What price value?

Charles 9 Comments
Charles

Over at the Connnecting Directors website here there’s a rant by a funeral home consultant, Alan Creedy. In it, we see amusing similarities between the US funeral industry and our own:

Why do funeral professionals spend so much time fighting among themselves and never fighting for themselves? … Why is so much emotional energy spent on not-losing-a-call and none spent on getting 5 more calls?

Mr Creedy berates US undertakers for their passivity in hard times:

We are so addicted to our “Mr. Nice Guy” image and so afraid of offending just one person that we allow people like Jessica Mitford and Lisa Carlson and a plethora of ill informed journalists to tell our story for us. In fact, I have come to believe we no longer know what our story is.

Worse, it seems US funeral home profits have halved in the last 30 years. Mr Creedy wants undertakers to stand up for themselves:

WAKE UP! If you think people will like you because you are their doormat (which they don’t) they will like you a whole lot less when you are a public failure. Your livelihood is in jeopardy. Your wife and your family’s livelihood is in jeopardy

…and so on. You can read it for yourself here.

Over here in the UK, times are also hard for undertakers. There are too many of them competing in a market where the death rate has never been so low.

Worse, there’s a recession on.

■ **Exercise requirements**
In the post about the funeral industry, by how much does it seem US funeral home profits have fallen in the last 30 years?

■ **Provided information**
First-principles data

trigonal W2TiCr2N5 (P3m1); GGA-PBEsol; electronic density of states near the Fermi level (within about 0.4 eV): 0.610 states/eV per atom
rhombohedral Al2ScYN4 (R3m), Zr replacing Y (ZrY), on 1 of 4 sublattice sites; GGA-PBEsol; substitution energy: -0.9 eV
monoclinic Zn2HgMgSe2S2 (Cm); HSE06; density: 5.061 g cm⁻³; mean NN distance: 2.438 angstrom; lattice parameter along the a axis: 15.09 angstrom; b-axis lattice constant: 4.050 angstrom; c: 7.001 angstrom; β (conventional cell): 117.6 deg
monoclinic SnSSe (C2), neutral vacancy on the Sn sublattice (VSn), calculated in a cell of 36 atoms; GGA-PBEsol; average nearest-neighbor outward relaxation at the defect site: -0.780 angstrom; largest displacement magnitude among host-lattice atoms: 1.103 angstrom
orthorhombic AgRu5Y6 (0 0 1) surface (Immm), slab thickness = 14.3 Å; r²SCAN; WF: 3.6 eV
monoclinic AuPd4Pt3 (C2/m), neutral Au on the Pd site (AuPd) (next to 3 Au, 4 Pd and 5 Pt), calculated in a cell of 32 atoms; r²SCAN; electronic density of states near the Fermi level (within about 0.4 eV): 1.388 states/eV per atom
monoclinic Zn2MgSSe2 (Cm), I replacing Se (ISe) (site 3 of 4), on 1 of 8 sublattice sites; r²SCAN; calculated largest eigenvalue gap in the neighborhood of the Fermi level: 2.316 eV; calculated HOMO-LUMO energy gap ΔEHL: 0.000 eV
tetragonal Pt5Y4Ca (P4/mmm); r²SCAN+SOC; calculated band gap Eg: 0.0 eV
Ba2HfMoO6 (Fm-3m), Cs substituting for Ba, 1 in 8; GGA-PBEsol (remark: doubtful); substitution energy: 2.2 eV
monoclinic CuUO4 (P21/c); r²SCAN; cell volume per atom: 13 Å³/atom
tetragonal MnTl2BrCl5 (I4mm); r²SCAN; highest spin magnetic moment among all atomic sites: 3.007 Bohr magnetons; mixing energy relative to Tl2MnBr6 and Tl2MnCl6 in the Fm-3m structure: 1.608 meV atom⁻¹
trigonal ordered Ga0.75Al0.25As (11-20) surface (P3m1), slab thickness = 4.0 Å; r²SCAN; ionization potential: 5.8 eV
orthorhombic WTiB2 (Pmc21), neutral B self-interstitial (B_i), supercell size: 32 atoms, reference: pure elements; HSE06 (remark: doubtful: it includes the strain energy of another functional's geometry); formation enthalpy: 3.8 eV
rhombohedral Zn2Cd3Se2Te3 (R3m); GGA-PBEsol; cell volume per atom: 29 Å³/atom
HfIr5Al4 (P4/mmm); r²SCAN (remark: doubtful); electronic density of states near the Fermi level (within about 0.4 eV): 0.176 states/eV per atom
Cs5HBr4 (I4/mmm); HSE06; lattice parameter along the a axis: 5.140 angstrom; c: 35.96 angstrom; density: 3.444 g cm⁻³; mean NN distance: 3.523 angstrom; minimum interatomic distance: 3.367 angstrom
hexagonal ZrHfCGe (P-6m2), neutral vacancy on the Ge sublattice (VGe) (next to 6 Zr), calculated in a cell of 32 atoms; r²SCAN; electronic density of states near the Fermi level (within about 0.4 eV): 0.402 states/eV per atom
orthorhombic Cu3SbS4 (Pmn21), Br replacing S (BrS) (site 2 of 3), on 1 of 16 sublattice sites; SOGGA11; electronic density of states near the Fermi level (within about 0.4 eV): 0.389 states/eV per atom
EuH2 (Pnma), (001) surface, 6.9 Å film; GGA-PBEsol; electron affinity χ: 2.1 eV
tetragonal BiZnPd6 (P4/mmm), neutral Zn on the Bi site (ZnBi), supercell size: 32 atoms, reference: pure elements; GGA-PBEsol; formation enthalpy: 0.3 eV
orthorhombic ordered Ta1.5Nb2.5N3 (Amm2); r²SCAN; ΔHf: -1.1 eV atom⁻¹
orthorhombic Sn2Lu (0 0 1) surface (Cmcm), slab thickness = 10.6 Å; GGA-PBEsol; electronic density of states near the Fermi level (within about 0.2 eV): 0.666 states/eV per atom
tetragonal MgRbSb (P4/nmm); r²SCAN+D3(BJ); harmonic average of the effective mass of holes over crystal directions: 0.526 mₑ
trigonal Ba2SeH2 (P-3m1); SCAN+rVV10; me*: 0.65 mₑ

■ **Written reply**
They have halved.